Answer with one number only: how many lines in this material contain the word "atom"?

Material provided:
....................

Compound  Symmetry  Method  V/N [A^3/atom]  experimental value
BiF6K  I4/m, no. 87  PBE0  25.3  BiF6K (P-4c2): volume = 17.33 Å³/atom (diffraction)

Calculations on ordered Sn0.25Si0.75 [P-4m2, no. 115] with GW (G0W0@PBE) yield a calculated Eg (direct) of 0.884 eV.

....................

Written reply:
2